Fortunately it's simple to fix.

What seems more interesting is that I initially had a hard time
reproducing the bug under different conditions, and didn't figure out
what was going on until I realized that I had used pg_dump to
consolidate the multiple files Merlin sent ... and *reloading pg_dump's
version of the views didn't exhibit the bug*.  This is because pg_dump,
or more accurately ruleutils.c, has a habit of qualifying variable
references whether or not they were qualified in the original query.
If you turn the above example into a view and then dump it, you'll get
... (select sq0.sq1) as qq1 ...

and that doesn't tickle this bug.  (That's because "sq0.sq1" isn't a
join alias Var, whereas unqualified "sq1" is.)

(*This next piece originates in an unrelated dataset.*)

Computed values

At the DFT-PBEsol level, Ba4Bi3 in I-43d (r2SCAN-optimized geometry) (remark: without dispersion, so weakly bound layers or chains may lie too far apart) shows an average Fermi velocity of 2.07 ×10⁵ m/s. According to DFT-r2SCAN, CrB-type nickel monoboride has a cell length a of 2.9183 Å, a lattice parameter b of 7.3053 Å and a unit cell dimension c of 2.9629 Å. Measurements on NiB (Cmcm) find a = 2.925, b = 7.396, c = 2.966 Å (diffraction, on the paper's own axes). At the r2SCAN-D4//ωB97X-D3(BJ) level, the gas-phase dissociative electron attachment e⁻ + GeCl3I → GeCl3⁻ + I (remark: not checked against measurements) shows a thermochemical onset at 0 K of -1.28 eV. At the RPBE on r2SCAN geometries level, Ru interstitial in a-Ti35Al15N50 (geometry-optimized from the largest cavities, site average) (remark: the same calculation in r2SCAN missed its lab check; a learned potential made the glass; single hops understate the barrier to diffusion) shows an activation energy of the lowest-barrier elementary jump of 1.26 eV and a solution energy at the saddle point of the lowest-barrier hop, relative to bulk Ru of 2.69 eV. According to PBEsol + defect scattering theory, a substitutional iridium impurity in ruthenium metal in P63/mmc (remark: spin-orbit coupling would change it) has an isotropic average of the dilute-limit defect resistivity per at.% of 0.138 μΩ cm per at.%. According to BEEF-vdW on rev-vdW-DF2 geometries, an ordered monolayer of the thiol C12H10S (R-SH → RS* + ½ H2, R = biphenyl-4-yl) on bare Cu(111) substrate (remark: this kind of calculation missed its lab check; without the metal adatoms that real thiolates bind) has a grafting density giving the lowest per-molecule energy (of 3.64, 4.55 and 5.21) of 3.64 molecules/nm². At the r2SCAN on r2SCAN+rVV10 geometries level, a C atom (in C6H17HfN2; bonded to 2 H, N and C; one of 2 alike) of the adsorbed product of the step O-Hf(NEtMe)3* + H2 → O-HfH(NEtMe)2* + HNEtMe (earlier: Hf(NEtMe)4 binds at O-H and loses NEtMe as HNEtMe) on low-cristobalite SiO2 (101) facet terminated by single silanols at 4.9/nm² (coverage 0.61 × 10¹⁴ cm⁻²) (remark: the product may have lower forms) shows a Bader charge on C in the ground state of 0.43 e, a final-state Bader charge of C, including the core-hole charge of -0.72 e, a change in adsorbate Bader electron population from the ground state to the core-hole state (overestimates electron transfer) of 0.08 and a spread of the C 1s initial-state shifts across like atoms (highest minus lowest) of 0.13 eV. According to r2SCAN+rVV10, the reaction 1/2 O2(g) → O(surface) on Al(110) surface carrying 1.1 adsorbed oxygen atoms per nm², with no termination before adsorption (surface area of 0.90 nm² per cell) (remark: this method missed its lab check) has a mean energy change of the reaction on going from zero to this coverage of -4.25 eV. At the PBE0-D3(BJ)//ωB97X-D3(BJ) level, gaseous Mo(O2CH)3 (name: tris(formato)molybdenum) (remark: not checked against measurements) shows an IE_v of 8.78 eV, an adiabatic ionisation potential (AIP) of 8.03 eV, an electron affinity at the fixed neutral geometry of 0.31 eV, an electron affinity E(optimized neutral) − E(optimized anion) of 1.25 eV and an anion vertical detachment energy of 3.34 eV. According to RPBE ΔSCF on r2SCAN+rVV10 geometries, a Si atom (bonded to 2 H and 2 N, and to 2 Ni of the surface) of intact adsorbed SiH2(NMe2)2 on bare NiAl(110) (coverage 1.08 per nm²) (remark: not checked against measurements) has a core-level Si 2p3/2 binding-energy shift (relative to Si bonded to 2 H and 2 N in gaseous SiH2(NMe2)2, after adding the adsorbate-free surface's work function) of -0.68 eV. According to rev-vdW-DF2//r2SCAN+rVV10, the reaction Ni(NMe2)2* → Ni vacancy + Ni(NMe2)2(g) at a top Ni atom (originally bonded to 5 Cl) on NiCl2 surface with (10-14) orientation (surface area of 1.44 nm² per cell) (remark: not checked against measurements; its electronic state is in doubt) has an energy required for desorption of the etch product of 2.62 eV. According to r2SCAN-D4/SMD//B3LYP-D4, aqueous Ge–O bond hydrolysis in the SiGe oxide cluster model GeF3-OSiH3 (3 additional explicit water molecules, pure water, associative pathway, not the lowest one found) (remark: this method missed its lab check; rough, as a constrained structure stands in for a saddle) has a Gibbs energy of activation at 25 °C taken as the largest increase from the reactants or any preceding minimum of 46.9 kJ mol⁻¹. At the CCSD(T)//PBE0-D3(BJ) level, the gas-phase reaction NiCp2 + H2 → NiCpH + CpH (remark: not checked against measurements; the saddle lies below the separated products; the program warned about an electronic state; oxidative addition wasn't searched) shows a one-step barrier height in enthalpy at 298 K with respect to the free reactants of 184.1 kJ mol⁻¹. At the r2SCAN+rVV10 level, the reaction [C6H6N]* + MoO2Cl2 → Cl* + [C6H6N]MoO2Cl at a full inhibitor layer of aniline (bound by aniline → C6H6N* + ½ H2; 4.5 per nm²) on bare TiN(100) (1.78 nm² cell) (remark: not checked against measurements; from a constrained structure, not a true saddle; the top may be a constrained point on the way into the layer) shows an ETS relative to the separated reactants of 0.97 eV. According to r2SCAN-D4/SMD//B3LYP-D4, HF-induced splitting of Si(OSiH3)F2-OSiH3 (SiO2 model cluster) at its Si–O bond under aqueous conditions (1 further explicit water, etchant at 1 mol/L, associative path) (remark: this method missed its lab check) has a Gibbs free energy of association of the separated reactants into the reactant complex at 25 °C of 19.7 kJ mol⁻¹, a free energy of intermediate 1 (adduct) at 25 °C with respect to the separated reactants of 40.4 kJ mol⁻¹, a G(TS2) − G(separated reactants) for H transfer at 25 °C of 44.6 kJ mol⁻¹, a relative Gibbs energy of the adduct INT2 (25 °C, separated reactants as zero) of 28.9 kJ mol⁻¹, a ΔG(TS3, Si–O cleavage) vs. separated reactants at 25 °C of 34.3 kJ mol⁻¹ and a ΔG of the product complex vs. separated reactants (25 °C) of 26.1 kJ mol⁻¹. At the r2SCAN-D4//ωB97X-D3(BJ) level, gaseous SiMe(OH) (name: hydroxo(methyl)silicon) (remark: not checked against measurements; more diffuse functions might bind the anion more; the ion is at best metastable) shows an electron affinity E(optimized neutral) − E(optimized anion) of 0.24 eV and an anion vertical detachment energy of 0.32 eV. According to DFT-PBEsol, wurtzite AlN with O on 6.25% of the anion sites and compensating vacancies on 2.08% of the cation sites (stress-free, Al47N45O3 cell, single domain) (remark: not checked against measurements) has a stiffness tensor element c11 of 361 GPa, a stiffness tensor element c12 of 130 GPa, a stiffness tensor element c13 of 104 GPa, a stiffness tensor element c33 of 335 GPa and a stiffness tensor element c44 of 107 GPa. At the scalar-relativistic r2SCAN level, an isolated neutral Cr–La atom pair (lowest electronic state found, positive when La carries the partial positive charge) shows a dipole moment at a separation of 1.3 Å of 1.06 D, a dipole moment at a separation of 1.4 Å of 1.07 D, a dipole moment at a separation of 1.5 Å of 1.06 D, a dipole moment at a separation of 1.6 Å of 1.19 D, a dipole moment at a separation of 1.8 Å of 4.12 D and a dipole moment at a separation of 2 Å of 4.23 D. At the PW6B95-D3(BJ)//ωB97X-D3(BJ) level, the gas-phase ligand exchange Ru(Me-amd)2(CO)2 + Si2H6 → RuH(Me-amd)(CO)2 + CH3NC(CH3)N(CH3)SiH2SiH3 (Me-amd: N,N'-dimethylacetamidinate) (remark: not checked against measurements) shows a TS enthalpy at 298 K relative to separated reactants (singlet pathway, step 2 of 2) of 68.9 kJ mol⁻¹. According to DFT-PBEsol, O at the Σ5 (310)[001] symmetric tilt grain boundary in fcc Rh (one solute atom per 0.91 nm²) (remark: the same calculation in r2SCAN missed its lab check) has a minimum segregation energy over all sites, relative to an interstitial site in bulk Rh (negative if bound) of -1.53 eV. At the DFT-r2SCAN level, a Zn atom (bonded to 5 O; 3.50 Å from the defect) at an O vacancy holding two H (charge 0; as two H on metals; the missing O was bonded to 1 In, 1 Ga and 2 Zn; nearest metals Ga at 1.8 Å, Zn at 1.8 Å, Zn at 2.5 Å, In at 2.9 Å and Zn at 3.5 Å) in a-In–Ga–Zn–O with cation ratio In:Ga:Zn = 1:3:6 (remark: such values missed their lab check; a learned potential made the glass; includes a lasting rearrangement of the glass) shows a ⁶⁷Zn NQCC (C_Q) of 13.5 MHz and a η (EFG) of 0.83. At the rev-vdW-DF2 level, solid Zn(Et)2 (I41md phase, molecular solid, 2 formula units in each primitive cell) (remark: this method missed its lab check on differences between like compounds; probably too high, as the crystal has no thermal expansion or disorder) shows a molar entropy of sublimation at T = 298 K and p = 1 bar of 196 J/(mol K). According to HSE06 on r2SCAN+rVV10 geometries, a free-standing (001) film of 6 cation layers cut from polar orthorhombic (Pca21) Hf0.5Zr0.5O2 (polar axis c, Hf and Zr in alternate planes, with 2 H2O taken up on each face per 26 Å² cell, faces named by its polarization as cut) (remark: not checked against measurements) has a relative energy of the parent bulk polymorph, referenced to bulk monoclinic P21/c of 67.1 meV per cation. At the r2SCAN+rVV10 level, tetragonal P42/nmc ZrO2 with Sn substituting 37.5% of the cations (unstressed, disorder represented by a single Zr20Sn12O64 quasirandom cell) shows a Born effective charge Z* of Sn (average) of 4.40 e, a Born effective charge Z* of Zr (average) of 5.33 e and a Born effective charge Z* of O (average) of -2.49 e. According to B3LYP-D4/C-PCM with no outer waters, [Zn(C3H4N2)2(H2O)4]²⁺(aq) (octahedral, singlet, ligand bound by 2 ring N, protonated at ring N ×2; ligand, in any protonation state: pyrazole) has an O-H bond distance (most positive H) of 0.971 Å, a zero-point vibrational energy of 639.8 kJ mol⁻¹ and a zinc coordination number (CN) of 6. According to LAK with a full core hole on r2SCAN geometries, an O atom (neighbours Ga at 1.82 Å (which has 4 O), In at 2.11 Å (6 O), In at 2.34 Å (6 O)) in a-In–Ga–Zn–O with cation ratio In:Ga:Zn = 4:1:1 (melt-quench model no. 3, without defects, 1 eV smearing, energy calibration from the experimental ZnO peak position) (remark: not checked against measurements; a learned potential made the glass) has an absolute height of the 1st of 3 peaks in the oxygen K-edge absorption spectrum of 0.78 Mb, an O K-edge XANES peak height (absolute cross section, 2nd of 3 peaks) of 0.86 Mb and an O K-edge XAS peak height (absolute cross section, 3rd of 3 peaks) of 0.36 Mb. According to r2SCAN+rVV10 on r2SCAN geometries, an extra Ga atom in borosilicate glass with four B to 15 Si (averaged over cells with only the lowest-energy site of each counted) (remark: not checked against measurements; the glass is a bond-switching model) has an E(+/0) - E_VBM of 4.52 eV. At the harmonic transition-state theory on rev-vdW-DF2 level, the Langmuir–Hinshelwood step H2* + Cl* → HCl* + H* on Al-terminated Al3Ti(110) (remark: this method missed its lab check on barriers; DFT didn't follow the whole path) shows a log10 k_fwd (s⁻¹ per site, unit coverages) at 200 °C of -3.1, a log10 k_fwd (s⁻¹ per site, unit coverages) at 300 °C of -0.9, a log10 k_fwd (s⁻¹ per site, unit coverages) at 400 °C of 0.6 and a lg(k_rev/s⁻¹) at 300 °C, site-normalised, unit coverages of 10.6. According to DFT-PBEsol, a freestanding nanowire (growth direction [111], diameter 0.73 nm) of platinum in Fm-3m (periodic cell containing 19 atoms) has a g(EF), electronic density of states per atom at the Fermi level of 1.62 states/(eV atom). According to rev-vdW-DF2, the reaction CH3C(N)N* → CH3CN* + N* on Co(0001) (remark: not checked against measurements) has a ΔE_rxn (species adsorbed separately) of -0.34 eV. According to DFT-r2SCAN, polar orthorhombic Hf0.75Zr0.25O2 (S.G. 29, Pca21), 4.69% O site vacancies, uncompensated (cell and ions relaxed to zero stress, single Hf24Zr8O61 SQS cell, single-domain state, 1 along the long axis, 3 along P measured from the fluorite phase) (remark: not checked against measurements) has a piezoelectric stress coefficient e33 of -1.57 C m⁻², a piezoelectric stress coefficient e31 of -1.52 C m⁻², a piezoelectric stress coefficient e32 of -1.44 C m⁻², a piezoelectric stress coefficient e15 of -0.22 C m⁻² and a piezoelectric stress coefficient e24 of 0.63 C m⁻². At the DFT-PBEsol level, Pd 6-mer on Si(111) with a complete CH3 termination of one CH3 on every top Si atom (most stable configuration found, no reaction with the surface) (remark: the same calculation in r2SCAN+rVV10 missed its lab check; may include a change of the surface itself; an atom lies within the surface; a much lower form may have been missed; rests on an intact structure that is metastable against reacting with the surface) shows a dissociation energy into adsorbed 4-atom and 2-atom clusters of 2.65 eV.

So the question that seems worth discussing is whether this difference
ought to be considered a bug in ruleutils.  In theory it shouldn't
matter if pg_dump adds an "unnecessary" qualification, but here's an
example where it did matter.  Do we care?  People tend to assume that
dumping and reloading will make no change in the behavior of their
views, so this seems kind of scary to me.  On the other hand, the
"extra" qualifications make view definitions a bit more robust in the
face of column additions, renamings, etc.  So there's certainly a case
to be made that the dump behavior is preferable as-is.

Thoughts?
        regards, tom lane


On Wed, Jul 7, 2010 at 6:55 PM, Tom Lane <tgl@sss.pgh.pa.us> wrote:
> After some investigation I was able to simplify it to the following
> example using the regression database:
>
> select
>  (select sq1) as qq1
> from
>  (select exists(select 1 from int4_tbl where f1 = q2) as sq1, 42 as dummy
>   from int8_tbl) sq0
>  join
>  int4_tbl i4 on dummy = i4.f1;
>
> [discussion of bug]
>
> What seems more interesting is that I initially had a hard time
> reproducing the bug under different conditions, and didn't figure out
> what was going on until I realized that I had used pg_dump to
> consolidate the multiple files Merlin sent ... and *reloading pg_dump's
> version of the views didn't exhibit the bug*.  This is because pg_dump,
> or more accurately ruleutils.c, has a habit of qualifying variable
> references whether or not they were qualified in the original query.
> If you turn the above example into a view and then dump it, you'll get
>
>        ... (select sq0.sq1) as qq1 ...
>
> and that doesn't tickle this bug.  (That's because "sq0.sq1" isn't a
> join alias Var, whereas unqualified "sq1" is.)

I'm lost.  What's a join alias var?

--
Robert Haas
EnterpriseDB: http://www.enterprisedb.com
The Enterprise Postgres Company


Robert Haas <robertmhaas@gmail.com> writes:
> I'm lost.  What's a join alias var?

Suppose we have t1 with columns a,b,c and t2 with columns d,e,f, then
consider
select a from t1 join t2 on (whatever)select t1.a from t1 join t2 on (whatever)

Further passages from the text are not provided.